AdaSTaR: Adaptive Data Sampling for Training Self-Taught Reasoners
Woosung Koh, Wonbeen Oh, Jaein Jang, MinHyung Lee, Hyeongjin Kim, Ah Yeon Kim, Joonkee Kim, Junghyun Lee, Taehyeon Kim, Se-Young Yun
TL;DR
AdaSTaR addresses inefficiencies in Self-Taught Reasoner (STaR) training by introducing two adaptive sampling mechanisms: Adaptive Sampling for Diversity (AdaD) and Adaptive Sampling for Curriculum (AdaC). AdaD uses a Diversity Statistic with a Hierarchical MinHeap to prioritize under-sampled and harder observations, while AdaC modulates sampling based on the current model strength $\alpha$ to mix easier data when needed. Across six reasoning benchmarks and multiple base models, AdaSTaR achieves the highest test accuracy while reducing training FLOPs by a substantial margin (average ~58.6%), and the ablation studies isolate the contributions of diversity and curriculum components. These results demonstrate a practical, low-overhead approach to more efficient self-improvement in reasoning LMs, with strong generalization to larger models and different families.
Abstract
Self-Taught Reasoners (STaR), synonymously known as Rejection sampling Fine-Tuning (RFT), is an integral part of the training pipeline of self-improving reasoning Language Models (LMs). The self-improving mechanism often employs random observation (data) sampling. However, this results in trained observation imbalance; inefficiently over-training on solved examples while under-training on challenging ones. In response, we introduce Adaptive STaR (AdaSTaR), a novel algorithm that rectifies this by integrating two adaptive sampling principles: (1) Adaptive Sampling for Diversity: promoting balanced training across observations, and (2) Adaptive Sampling for Curriculum: dynamically adjusting data difficulty to match the model's evolving strength.

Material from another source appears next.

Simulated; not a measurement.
{"formula": "SrAs2O6", "space_group": "P-31m", "property": "point defect", "of": {"defect": "interstitial Sr"}, "method": {"name": "HSE06 supercell at one k-point, with the atoms held where r²SCAN left them after a search in PBEsol, and corrected for its size", "program": "VASP 6.6.1, with our DFT code for the band gap and the permittivities, and pydefect 0.10.1 for the correction"}, "notes": ["Charges from +2 to 0 were calculated, in a supercell of 72 atoms whose images lie 9.7 Å apart. There, at one mean-value k-point, away from Γ, VASP relaxed seven defect structures with PBEsol, and then, with r²SCAN, the best at each charge that the defect held. A relaxation stops, often at its first step in the second functional, once it is predicted to gain under 4 meV more in the first or 8 meV in the second, and that gain is counted. One that runs out of steps may have up to 50 meV left. The size correction (after Kumagai and Oba) uses a static permittivity of 6.9 to 11.0 by axis.", "Only its likeliest places were calculated, so a lower one may have been missed. Only the nearest neighbours are listed, so longer bonds may be left out.", "The remaining notes are on the crystal's structure and ground state.", "The gap in r²SCAN is typically 20 to 30% too narrow, by our tests."], "caution": "Some of these results are doubtful; see the notes after them.", "values": {"host_band_gap_eV": 5.59, "stable_charges": [2, 0], "further_charges_may_be_stable": true, "transition_levels": [{"charges": "+2/0", "above_valence_band_eV": 3.9, "below_conduction_band_eV": 1.69}]}, "structure": {"cell": {"a": 4.871, "c": 5.461}, "sites": [["Sr", "1a", 0, 0, 0], ["As", "2d", "1/3", "2/3", 0.5], ["O", "6k", 0.3829, 0, 0.31]], "relaxed_in": "r²SCAN", "starting_structure": "a calculated one from the Materials Project"}, "ground_state": {"method": "r²SCAN", "program": "our DFT code", "energy_above_hull_meV_per_atom": 0, "magnetic_order": "none"}, "notes_on_the_results": {"notes": ["VASP then ran HSE06 on three of the defect's structures and on the perfect cell, with the atoms held. Those are the states that were stable in r²SCAN or might become so, and the hybrid hasn't tested any other charge. The valence-band top is the perfect cell's highest level, moved by r²SCAN's step from its k-point to the true top, and the gap of 5.6 eV is HSE06's by our DFT code.", "As the Fermi level rises through the gap, the defect's charge goes from +2 to 0. (+2/0) lies 3.90 eV above the valence-band top and 1.69 eV below the conduction-band bottom. It takes more than one electron at once (negative U), and there the charge +1 lies 0.47 eV higher. No negative state was found to be stable in the gap.", "Counting from the valence-band top, the study from r²SCAN's energies, in the same gap, has (+2/0) at 3.81 eV.", "At a charge of +2, it has 6 O at 2.38 Å. At a charge of 0, it has 6 O at 2.38 to 2.57 Å and 1 As at 2.76 Å.", "No run was made at a negative charge, since the search stops where PBEsol shows no level of the defect's own for more electrons, so such a state isn't ruled out.", "HSE06 often makes so wide a gap too narrow, by a few tenths of an eV or, in the widest, by over 2 eV, so levels may lie further from one edge or both than is given, and one just inside the true gap may be missed.", "Another form of this crystal is 1 meV per atom lower, so this one may be unstable to a distortion that this supercell can't hold."], "on_the_method": {"known_error": "This sort of defect wasn't checked systematically, but donors' levels deeper than 0.1 eV were 0.3 eV from measured ones on average, and anion vacancies' 0.5 eV."}}, "run_times": {"this_property": ["Our DFT code, r²SCAN single point (9 atoms, 96 k-points): 3 s on 4 vCPUs (AMD EPYC 9R45).", "Our DFT code, HSE06 single point with band energies (9 atoms, 4×4×4 k-mesh, bands at 5 k-points): 32 s on 16 vCPUs (Intel Xeon).", "Our DFT code, r²SCAN single point with band energies (9 atoms, 6×6×6 k-mesh, bands at 4 k-points): 6 s on 4 vCPUs (Intel Xeon).", "Our DFT code, r²SCAN DFPT Γ-point phonons, permittivity and Born charges with their ground state (9 atoms, 96 k-points, further k-points of its own for the field's response): 12 s on 16 vCPUs (AMD EPYC).", "pydefect, finite-size charge corrections, 9 runs: 2 to 4 s each on 4 vCPUs, summing to 22 s.", "Its runs, timed or not, include those on the perfect crystal, and the semilocal search for the defect's structures."]}}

Across six benchmarks, AdaSTaR achieves best test accuracy in all instances (6/6) and reduces training FLOPs by an average of 58.6% against an extensive list of baselines. These improvements in performance and efficiency generalize to different pre-trained LMs and larger models, paving the way for more efficient and effective self-improving LMs.